This week I read this paper that details the algorithm Pinterest has in production currently for generating recommendations. They use Graph Convolutional Networks to accomplish this but another challenge they overcame was production level scalability of GCNs.

The authors have described the algorithm through 3 components: Efficient on-the-fly convolutions, Producer Consumer minibatch construction, efficient MapReduce inference. In this post I’m going to cover only the component concerned with the convolutions.

Graph Convolutional Networks

The core idea behind GCNs is to learn how to iteratively aggregate feature information from local graph neighborhoods using neural networks. Here a single “convolution” operation transforms and aggregates feature information from a node’s one-hop graph neighborhood, and by stacking multiple such convolutions information can be propagated across far reaches of a graph. Currently, most graph neural network models have a somewhat universal architecture in common. The goal of these models is to learn a function of signals/features on a graph $ G = (V, E) $ which takes as input: * A set of features $ x_i $ for each node $ i $, i.e. an $ N x D $ matrix $ X $. * A representative description of the graph structure in matrix form; typically in the form of an adjacency matrix $ A $ (or some transformation of it).

The model produces an output $ Z $ which is node specific feature vector. Every neural network layer can then be written as a non-linear function: $ \begin{aligned} H^{(l + 1)} = f(H^{(l)}, A) \end{aligned} $ with $ H^{(0)} = X $ and $ H^{(l)} = Z $, $ L $ being the number of layers.

Thus GCNs can capture both the node’s properties and the graphical structure it is positioned in. Totally Awesome article on Graph Convolutional Networks, source of the above example and container of an example can be found here

Pinterest’s recommendation engine

Pinterest is a content sharing and discovery platform where users interact with pins, which are visual bookmarks to online content. User generated data sets comprise of pins that the user organizes thematically. >Altogether, the Pinterest graph contains 2 billion pins, 1 billion boards, and over 18 billion edges (i.e., memberships of pins to their corresponding boards).

The author’s primary mission was to generate high qualtiy embeddings or representations of pins that can be used for recommendation tasks.

The Pinterest environment is modeled as a bipartite graph consisting of nodes in two disjoint sets, $ I $ being viewed as a set of items and $ C $ as a set of user-defined contexts or collections. Each pin $ u \space \varepsilon \space $ has associated real-valued features $ x_u \space \varepsilon \space {\Bbb R}^{d} $, which can be metadata or content information about the pin.

The core idea of Pinsage lies in it’s local convolution mechanism. The representations $ z_v, \forall \space v \space \varepsilon N(u), u$’s neighborhood are passed through a dense neural network and then through an aggregator function on the resulting set of vectors. This aggregation step provides a vector representation $ n_u $ of $u$’s local neighborhood. This is then concatenated with $u$’s current representation $h_u$ and then transformed using another dense neural network layer. The output of the algorithm is a representation of $u$ that incorporates both information about itself and it’s neighborhood.

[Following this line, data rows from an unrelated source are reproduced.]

Compound & Symmetry & System & Theory & Remark & Result & experiment \\
\hline
CoPtSi$_4$ & R-3m & - & AM05 & doubtful: it includes the strain energy of another functional's geometry & enthalpy of formation -0.56 eV atom⁻¹ & - \\
FeLa$_2$Te & R-3m & - & WC & - & computed band-gap energy 0.00 eV & - \\
TlAuSe & P4/nmm & - & optB88-vdW & doubtful: it relaxed to a cell whose proportions differ from the given one's by over 8% & enthalpy of formation -0.08 eV atom⁻¹ & - \\
TlNiInF6 & P312 & on the lattice of TlNiGaF6 & SCAN+rVV10 & - & total magnetic moment per atom 0.22 μB per atom & - \\
anatase-type SnO2 & I41/amd & - & DD-PBE0 & - & computed band-gap energy 3.94 eV & SnO2 (tetragonal, P42/mnm): band gap 3.6 eV \\
VMgF$_6$ & C2/m & +2% (100) biaxial strain & HSE06 & - & computed band-gap energy 3.12 eV & - \\
HgMn$_5$ & Cmmm & - & PBEsol & without LO-TO splitting & top zone-centre optical mode 317 cm⁻¹ & - \\
VCrFe & P4/nmm & - & LAK & doubtful & mean atomic volume 12.8 Å³/atom & - \\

An important part of this algorithm is defining the “neighborhood” of a node. Previously, GCNs have used simply k-hop neighborhoods. In Pinsage, the neighborhood of a node $u$ is defined as the $ T $ nodes that exert the most influence on node u. Top $ T $ nodes with the highest $ L_1 $ normalized visit counts as a result of a random walk with respect to node $ u $ are used as the neighborhood of $ u $.

The advantages of this importance-based neighborhood definition are two-fold. First, selecting a fixed number of nodes to aggregate from allows us to control the memory footprint of the algorithm during training. Second, it allows us to take into account the importance of neighbors when aggregating the vector representations of neighbors. In particular, we implement this as a weighted-mean, with weights defined according to the L1 normalized visit counts. We refer to this new method as importance pooling.

The various convolutions are stacked, i.e. applied one after the other successively on the data.

Now given the generated embeddings and a query item q, recommendations are obtained using the K-nearest neighbors of the query item’s embedding.


This is it for this post, I hope it projects a satisfactory explanation of Pinsage and graph convolutional networks. This post will be limited to the GCN part of the paper. I’ll try and read the rest of it to understand the scalability and training part of Pinsage.